Amazon rainforest with fog in the morning near Alta Floresta, Mato Grosso, Brazil
© Pulsar Imagens/Alam
Mists over the Amazon
The Amazon rainforest is big. Almost unimaginably big. It covers about 2% of the world's surface area, nearly 2.1 million square miles across South America, mostly (nearly 60%) in the country you see here, Brazil. It is home to over half of the Earth's remaining rainforests, nearly 16,000 different tree species, 40,000 species of other plants, 2.5 million insect species and over 2,000 different types of birds and mammals. Incredibly, perhaps a tenth of the planet's known species live here, many of which have not even been identified.
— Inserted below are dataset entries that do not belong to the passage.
A: The average phonon-defect scattering rate at 1 THz due to force-constant changes only is 11 ns⁻¹, the average phonon-defect scattering rate at 1.5 THz due to force-constant changes only is 130 ns⁻¹, the average phonon-defect scattering rate at 2 THz due to force-constant changes only is 190 ns⁻¹, the average phonon-defect scattering rate at 3 THz due to force-constant changes only is 88 ns⁻¹, the average phonon-defect scattering rate at 4 THz due to force-constant changes only is 100 ns⁻¹ and the average phonon-defect scattering rate at 6 THz due to force-constant changes only is 120 ns⁻¹.

Task: estimate the PBEsol (partly with r²SCAN force constants) + T-matrix and Boltzmann transport result for substitutional tin on the hafnium site in m-hafnium oxide (electrically neutral, 1x10^20 defects/cc) (remark: the same calculation in r2SCAN missed its lab check; the host's anharmonic force constants fit less well than usual).
Answer: average phonon-defect scattering rate at 1.5 THz due to force-constant changes only 0.96 ns⁻¹, average phonon-defect scattering rate at 2 THz due to force-constant changes only 3.8 ns⁻¹, average phonon-defect scattering rate at 3 THz due to force-constant changes only 13 ns⁻¹, average phonon-defect scattering rate at 4 THz due to force-constant changes only 11 ns⁻¹, average phonon-defect scattering rate at 6 THz due to force-constant changes only 10 ns⁻¹ and average phonon-defect scattering rate at 8 THz due to force-constant changes only 22 ns⁻¹

Q: What does PBEsol (partly with r²SCAN force constants) + T-matrix and Boltzmann transport give for the hydrogen interstitial in bixbyite indium oxide (Ia3̄) (1E20 defects/cc, defect charge +1, free-carrier scattering off) (remark: the same calculation in r2SCAN missed its lab check on dopants that give free carriers; the defect's scattering is probably a little low)?
A: The average phonon-defect scattering rate at 0.5 THz due to force-constant changes only is 0.013 ns⁻¹, the average phonon-defect scattering rate at 1 THz due to force-constant changes only is 0.22 ns⁻¹, the average phonon-defect scattering rate at 1.5 THz due to force-constant changes only is 1.3 ns⁻¹, the average phonon-defect scattering rate at 2 THz due to force-constant changes only is 5.4 ns⁻¹, the average phonon-defect scattering rate at 3 THz due to force-constant changes only is 23 ns⁻¹ and the average phonon-defect scattering rate at 4 THz due to force-constant changes only is 28 ns⁻¹.

Calculated properties

| Formula | Case | Theory | Remark | Result |
|---|---|---|---|---|
| carbon–strontium neutral-atom pair in isolation | energy: CM frame, scattering: classical, potential: repulsive part, state: lowest found | scalar-relativistic Hartree-Fock | not checked against measurements | σ$_m$ at 100 eV 2.57 Å²; σ$_m$ at 300 eV 1.46 Å²; σ$_m$ at 1000 eV 0.658 Å²; σ$_m$ at 3000 eV 0.281 Å² |
| an isolated pair of neutral O and Ni atoms | lowest electronic state found, classical scattering by the repulsive part of the potential, by centre-of-mass energy | scalar-relativistic ωB97M-V | not checked against measurements | σ$_m$ at 100 eV 2.05 Å²; σ$_m$ at 300 eV 1.18 Å²; σ$_m$ at 1000 eV 0.595 Å²; σ$_m$ at 3000 eV 0.264 Å² |
| rubidium–tantalum neutral-atom pair in isolation | energy: CM frame, scattering: classical, potential: repulsive part, state: lowest found | scalar-relativistic LDA | not checked against measurements | σ$_m$ at 100 eV 5.06 Å²; σ$_m$ at 300 eV 3.21 Å²; σ$_m$ at 1000 eV 1.80 Å²; σ$_m$ at 3000 eV 1.00 Å² |
| tellurium–xenon neutral-atom pair in isolation | energy: CM frame, scattering: classical, potential: repulsive part, state: lowest found | scalar-relativistic Hartree-Fock | not checked against measurements | σ$_m$ at 100 eV 6.44 Å²; σ$_m$ at 300 eV 3.98 Å²; σ$_m$ at 1000 eV 2.20 Å²; σ$_m$ at 3000 eV 1.16 Å² |
| xenon–cesium neutral-atom pair in isolation | energy: CM frame, scattering: classical, potential: repulsive part, state: lowest found | scalar-relativistic LDA | not checked against measurements | σ$_m$ at 100 eV 7.03 Å²; σ$_m$ at 300 eV 4.15 Å²; σ$_m$ at 1000 eV 2.21 Å²; σ$_m$ at 3000 eV 1.15 Å² |
| an isolated pair of neutral Co and Te atoms | lowest electronic state found, classical scattering by the repulsive part of the potential, by centre-of-mass energy | scalar-relativistic PBE0 | not checked against measurements | σ$_m$ at 100 eV 4.38 Å²; σ$_m$ at 300 eV 2.79 Å²; σ$_m$ at 1000 eV 1.51 Å²; σ$_m$ at 3000 eV 0.800 Å² |
| an isolated pair of neutral Se and Sr atoms | lowest electronic state found, classical scattering by the repulsive part of the potential, by centre-of-mass energy | scalar-relativistic LDA | not checked against measurements | σ$_m$ at 100 eV 4.68 Å²; σ$_m$ at 300 eV 2.82 Å²; σ$_m$ at 1000 eV 1.48 Å²; σ$_m$ at 3000 eV 0.782 Å² |
| potassium–manganese neutral-atom pair in isolation | energy: CM frame, scattering: classical, potential: repulsive part, state: lowest found | scalar-relativistic Hartree-Fock | not checked against measurements | σ$_m$ at 100 eV 3.41 Å²; σ$_m$ at 300 eV 1.88 Å²; σ$_m$ at 1000 eV 0.966 Å²; σ$_m$ at 3000 eV 0.454 Å² |
| sodium–krypton neutral-atom pair in isolation | energy: CM frame, scattering: classical, potential: repulsive part, state: lowest found | scalar-relativistic Hartree-Fock | not checked against measurements | σ$_m$ at 100 eV 3.38 Å²; σ$_m$ at 300 eV 1.85 Å²; σ$_m$ at 1000 eV 0.910 Å²; σ$_m$ at 3000 eV 0.409 Å² |
| silicon–gallium neutral-atom pair in isolation | energy: CM frame, scattering: classical, potential: repulsive part, state: lowest found | scalar-relativistic LDA | not checked against measurements | σ$_m$ at 100 eV 3.03 Å²; σ$_m$ at 300 eV 1.79 Å²; σ$_m$ at 1000 eV 0.915 Å²; σ$_m$ at 3000 eV 0.425 Å² |
| phosphorus–krypton neutral-atom pair in isolation | energy: CM frame, scattering: classical, potential: repulsive part, state: lowest found | scalar-relativistic r2SCAN | not checked against measurements | σ$_m$ at 100 eV 3.95 Å²; σ$_m$ at 300 eV 2.24 Å²; σ$_m$ at 1000 eV 1.07 Å²; σ$_m$ at 3000 eV 0.502 Å² |
| technetium–platinum neutral-atom pair in isolation | energy: CM frame, scattering: classical, potential: repulsive part, state: lowest found | scalar-relativistic LDA | not checked against measurements | σ$_m$ at 100 eV 4.88 Å²; σ$_m$ at 300 eV 3.34 Å²; σ$_m$ at 1000 eV 2.00 Å²; σ$_m$ at 3000 eV 1.13 Å² |
| an isolated pair of neutral B and Pb atoms | lowest electronic state found, classical scattering by the repulsive part of the potential, by centre-of-mass energy | scalar-relativistic Hartree-Fock | not checked against measurements | σ$_m$ at 100 eV 2.94 Å²; σ$_m$ at 300 eV 1.67 Å²; σ$_m$ at 1000 eV 0.803 Å²; σ$_m$ at 3000 eV 0.360 Å² |
| carbon–niobium neutral-atom pair in isolation | energy: CM frame, scattering: classical, potential: repulsive part, state: lowest found | scalar-relativistic CCSD(T) | not checked against measurements | σ$_m$ at 100 eV 2.43 Å²; σ$_m$ at 300 eV 1.45 Å²; σ$_m$ at 1000 eV 0.675 Å²; σ$_m$ at 3000 eV 0.294 Å² |
| strontium–osmium neutral-atom pair in isolation | energy: CM frame, scattering: classical, potential: repulsive part, state: lowest found | scalar-relativistic CCSD(T) | not checked against measurements | σ$_m$ at 100 eV 4.88 Å²; σ$_m$ at 300 eV 3.25 Å²; σ$_m$ at 1000 eV 1.89 Å² |
| an isolated pair of neutral I and Pt atoms | lowest electronic state found, classical scattering by the repulsive part of the potential, by centre-of-mass energy | scalar-relativistic r2SCAN | not checked against measurements | σ$_m$ at 100 eV 5.71 Å²; σ$_m$ at 300 eV 3.84 Å²; σ$_m$ at 1000 eV 2.24 Å²; σ$_m$ at 3000 eV 1.26 Å² |
| magnesium–chlorine neutral-atom pair in isolation | energy: CM frame, scattering: classical, potential: repulsive part, state: lowest found | scalar-relativistic LDA | not checked against measurements | σ$_m$ at 100 eV 2.82 Å²; σ$_m$ at 300 eV 1.47 Å²; σ$_m$ at 1000 eV 0.682 Å²; σ$_m$ at 3000 eV 0.274 Å² |
| cesium–lutetium neutral-atom pair in isolation | energy: CM frame, scattering: classical, potential: repulsive part, state: lowest found | scalar-relativistic r2SCAN | not checked against measurements | σ$_m$ at 100 eV 5.94 Å²; σ$_m$ at 300 eV 3.72 Å²; σ$_m$ at 1000 eV 2.09 Å²; σ$_m$ at 3000 eV 1.18 Å² |
| neon–platinum neutral-atom pair in isolation | energy: CM frame, scattering: classical, potential: repulsive part, state: lowest found | scalar-relativistic PBE0 | not checked against measurements | σ$_m$ at 100 eV 3.41 Å²; σ$_m$ at 300 eV 2.09 Å²; σ$_m$ at 1000 eV 1.09 Å²; σ$_m$ at 3000 eV 0.540 Å² |
| neon–tungsten neutral-atom pair in isolation | energy: CM frame, scattering: classical, potential: repulsive part, state: lowest found | scalar-relativistic r2SCAN | not checked against measurements | σ$_m$ at 100 eV 3.30 Å²; σ$_m$ at 300 eV 1.95 Å²; σ$_m$ at 1000 eV 1.03 Å²; σ$_m$ at 3000 eV 0.514 Å² |
| an isolated pair of neutral V and I atoms | lowest electronic state found, classical scattering by the repulsive part of the potential, by centre-of-mass energy | scalar-relativistic r2SCAN | not checked against measurements | σ$_m$ at 100 eV 4.75 Å²; σ$_m$ at 300 eV 2.91 Å²; σ$_m$ at 1000 eV 1.49 Å²; σ$_m$ at 3000 eV 0.768 Å² |
| sulfur–niobium neutral-atom pair in isolation | energy: CM frame, scattering: classical, potential: repulsive part, state: lowest found | scalar-relativistic r2SCAN | not checked against measurements | σ$_m$ at 100 eV 3.89 Å²; σ$_m$ at 300 eV 2.37 Å²; σ$_m$ at 1000 eV 1.17 Å²; σ$_m$ at 3000 eV 0.562 Å² |
| phosphorus–lutetium neutral-atom pair in isolation | energy: CM frame, scattering: classical, potential: repulsive part, state: lowest found | scalar-relativistic PBE0 | not checked against measurements | σ$_m$ at 100 eV 3.95 Å²; σ$_m$ at 300 eV 2.43 Å²; σ$_m$ at 1000 eV 1.26 Å²; σ$_m$ at 3000 eV 0.645 Å² |
| scandium–iron neutral-atom pair in isolation | energy: CM frame, scattering: classical, potential: repulsive part, state: lowest found | scalar-relativistic r2SCAN | not checked against measurements | σ$_m$ at 100 eV 2.82 Å²; σ$_m$ at 300 eV 1.77 Å²; σ$_m$ at 1000 eV 0.984 Å²; σ$_m$ at 3000 eV 0.486 Å² |
| an isolated pair of neutral Li and Cs atoms | lowest electronic state found, classical scattering by the repulsive part of the potential, by centre-of-mass energy | scalar-relativistic PBE0 | not checked against measurements | σ$_m$ at 100 eV 2.57 Å²; σ$_m$ at 300 eV 1.28 Å²; σ$_m$ at 1000 eV 0.528 Å²; σ$_m$ at 3000 eV 0.208 Å² |
| an isolated pair of neutral Cr and Sn atoms | lowest electronic state found, classical scattering by the repulsive part of the potential, by centre-of-mass energy | scalar-relativistic Hartree-Fock | not checked against measurements | σ$_m$ at 100 eV 4.67 Å²; σ$_m$ at 300 eV 2.81 Å²; σ$_m$ at 1000 eV 1.45 Å²; σ$_m$ at 3000 eV 0.760 Å² |
| vanadium–lutetium neutral-atom pair in isolation | energy: CM frame, scattering: classical, potential: repulsive part, state: lowest found | scalar-relativistic PBE0 | not checked against measurements | σ$_m$ at 100 eV 3.93 Å²; σ$_m$ at 300 eV 2.53 Å²; σ$_m$ at 1000 eV 1.45 Å²; σ$_m$ at 3000 eV 0.783 Å² |
| carbon–rubidium neutral-atom pair in isolation | energy: CM frame, scattering: classical, potential: repulsive part, state: lowest found | scalar-relativistic MP2 | not checked against measurements | σ$_m$ at 100 eV 2.59 Å²; σ$_m$ at 300 eV 1.45 Å²; σ$_m$ at 1000 eV 0.645 Å²; σ$_m$ at 3000 eV 0.274 Å² |
| oxygen–phosphorus neutral-atom pair in isolation | energy: CM frame, scattering: classical, potential: repulsive part, state: lowest found | scalar-relativistic MP2 | not checked against measurements | σ$_m$ at 100 eV 2.01 Å²; σ$_m$ at 300 eV 1.13 Å²; σ$_m$ at 1000 eV 0.463 Å²; σ$_m$ at 3000 eV 0.184 Å² |
| an isolated pair of neutral Pd and Lu atoms | lowest electronic state found, classical scattering by the repulsive part of the potential, by centre-of-mass energy | scalar-relativistic Hartree-Fock | not checked against measurements | σ$_m$ at 100 eV 4.83 Å²; σ$_m$ at 300 eV 3.21 Å²; σ$_m$ at 1000 eV 1.91 Å²; σ$_m$ at 3000 eV 1.08 Å² |
| isolated neutral Hg–Hg diatomic system | energy: CM frame, scattering: classical, potential: repulsive part, state: lowest found | scalar-relativistic LDA | not checked against measurements | σ$_m$ at 100 eV 6.24 Å²; σ$_m$ at 300 eV 4.11 Å²; σ$_m$ at 1000 eV 2.41 Å²; σ$_m$ at 3000 eV 1.39 Å² |
| magnesium–silver neutral-atom pair in isolation | energy: CM frame, scattering: classical, potential: repulsive part, state: lowest found | scalar-relativistic MP2 | not checked against measurements | σ$_m$ at 100 eV 3.63 Å²; σ$_m$ at 300 eV 2.18 Å²; σ$_m$ at 1000 eV 1.07 Å²; σ$_m$ at 3000 eV 0.510 Å² |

Yet, despite its vastness and ecological riches, the Amazon and the world's rainforests in general are in jeopardy, with large swaths being stripped and spoiled every day. Recent analysis suggests that the Amazon rainforest, long known as the Lungs of the World, is now spewing out as much greenhouse gas as it can store, because of rampant deforestation. If true, this is a bad sign in our battle against climate change. Rainforests play a vital 'carbon sink' role in creating and maintaining the air that we breath. The more we learn about rainforests, the more we appreciate how our own future, and the future of our planet, depends upon their health.